Yellowknife (July 27/05) - The Canadian Space Agency and America's National Aeronautic and Space Agency (NASA) are heading an ambitious project that may dispel some of the mystery of one of the North's most famous attractions.

The Themis project will see 16 ground-based observatories installed across Canada's North and four in Alaska to photograph the aurora borealis.

Northern communities where cameras will be placed include Fort Simpson, Fort Smith, Rankin Inlet, Inuvik and Whitehorse. The cameras are to be installed by October 2006.

The cameras are a part of a $180 million U.S. mission that will also send five satellites into orbit by autumn 2006 to photograph the aurora from space.

Each observatory will consist of a white-light, all-sky camera and support equipment. They will take pictures every five seconds over the projectOs two-years - about 84 million pictures. Images will be sent via Internet to researchers for further study.

Scientists from the University of Calgary and the University of California explained some of the details recently to audiences in Yellowknife, Whitehorse and Iqaluit.

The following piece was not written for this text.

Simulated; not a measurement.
{"formula": "K2Y4Cu4S9", "space_group": "C2/m", "property": "effective masses", "method": {"name": "r²SCAN without spin–orbit coupling or phonons, as the bare bands' conductivity masses, averaged over each edge's carriers at 300 K", "program": "The DFT code and BoltzTraP2 26.3.1"}, "notes": ["A carrier's mass is the harmonic mean over directions.", "The distance to the next band is the least at one k-point, among the states within 0.1 eV of the edge.", "Values are capped at 50 mₑ. A heavier mass is only rough, and the interpolation's noise can make it far too light.", "Coordinates of k are in the reciprocal axes of the conventional cell.", "The remaining notes are on the crystal's structure and ground state.", "r²SCAN puts Cu's and Ag's filled d levels too high, so such a compound's gap is typically 0.6 to 1.1 eV too narrow, and can close."], "caution": "Some of these results are doubtful; see the notes after them.", "structure": {"cell": {"a": 13.697, "b": 3.939, "c": 15.871, "beta": 109.64}, "sites": [["K", "4i", 0.0281, 0, 0.7687], ["Y", "4i", 0.234, 0, 0.6047], ["Y", "4i", 0.3451, 0, 0.9459], ["Cu", "4i", 0.2462, 0, 0.2285], ["Cu", "4i", 0.4323, 0, 0.5396], ["S", "2a", 0, 0, 0], ["S", "4i", 0.1363, 0, 0.425], ["S", "4i", 0.3005, 0, 0.1039], ["S", "4i", 0.3486, 0, 0.7785], ["S", "4i", 0.3904, 0, 0.3732]], "relaxed_in": "r²SCAN", "starting_structure": "a guess, made by putting other elements into another crystal's structure, and relaxing or resizing it with learned potentials"}, "values": {"electron_mass_mₑ": 0.73, "electron_masses_by_direction_mₑ": {"along b": 0.32, "along a": 1.0, "normal to the ab plane": "over 50"}, "electron_density_of_states_mass_mₑ": 1.3, "effective_density_of_conduction_states_at_300_K_per_cm3": 3.5e+19, "conduction_bottom_at": "zone-boundary point k = (1, 0, 0)", "distance_to_the_next_conduction_band_eV": 0.7, "hole_mass_mₑ": 1.2, "hole_masses_by_direction_mₑ": {"along b": 0.59, "at 7° from [10−1]": 2.0, "at 2° from [101]": 2.7}, "hole_density_of_states_mass_mₑ": 1.4, "effective_density_of_valence_states_at_300_K_per_cm3": 4e+19, "valence_top_at": "Γ", "distance_to_the_next_valence_band_eV": 0.0}, "ground_state": {"method": "r²SCAN", "program": "dft", "energy_above_hull_meV_per_atom": 4, "magnetic_order": "none"}, "notes_on_the_results": {"notes": ["Electrons, whose edge lies at the zone-boundary point k = (1, 0, 0): 0.32 mₑ along b, 1.03 along a and 110 normal to the ab plane, with a harmonic mean of 0.73. Their density-of-states mass, with all bands and valleys, is 1.26 mₑ. At the edge's own wavevector, the next band lies 0.79 eV higher. Among the states within 0.1 eV of the edge, that vertical distance falls to about 0.70 eV.", "The gap of these bands, 1.06 eV, is well under HSE06's with spin–orbit coupling, 1.82, so their edges may be other states than the real ones, or have other shapes."], "on_the_method": {"known_error": "These bands' gap is far from HSE06's, which our tests don't cover, and a light band's mass can then be off by a factor of two or more."}}, "run_times": {"this_property": ["r²SCAN single point with band energies, 6 runs (19 atoms, 36 k-points): from 8 s (bands at 43 k-points) to 37 s (bands at 320 k-points) on 16 vCPUs, summing to 2.1 min.", "BoltzTraP2, band interpolation and Boltzmann transport (19 atoms, 8 bands, 464 irreducible k-points): 14 s on 4 vCPUs (AMD EPYC).", "Together these used 35 vCPU-minutes."]}}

"By understanding how the aurora is erupting and how the solar energy is processed by the magnetosphere, we are able to understand better when this is going to happen," said Dr. Vassilis Angelopoulos of the University of California at Berkeley.

The information provided by the project will be of interest to parts of Yellowknife's tourism industry.

Sage Suzuki is general manager of Canadian Ex Aurora Tours. Being able to predict the Northern Lights for him is a mixed bag.

"If we know what time the lights will be best, it is more easy to inform tourists, but if I said 'tonight, sorry, nothing,' that would be really hard to say," said Suzuki.

The project has other practical purposes as well. Strong auroral storms can cause power outages and interfere with satellites. By better understanding the aurora, perhaps some of these problems can be prevented, the scientists say.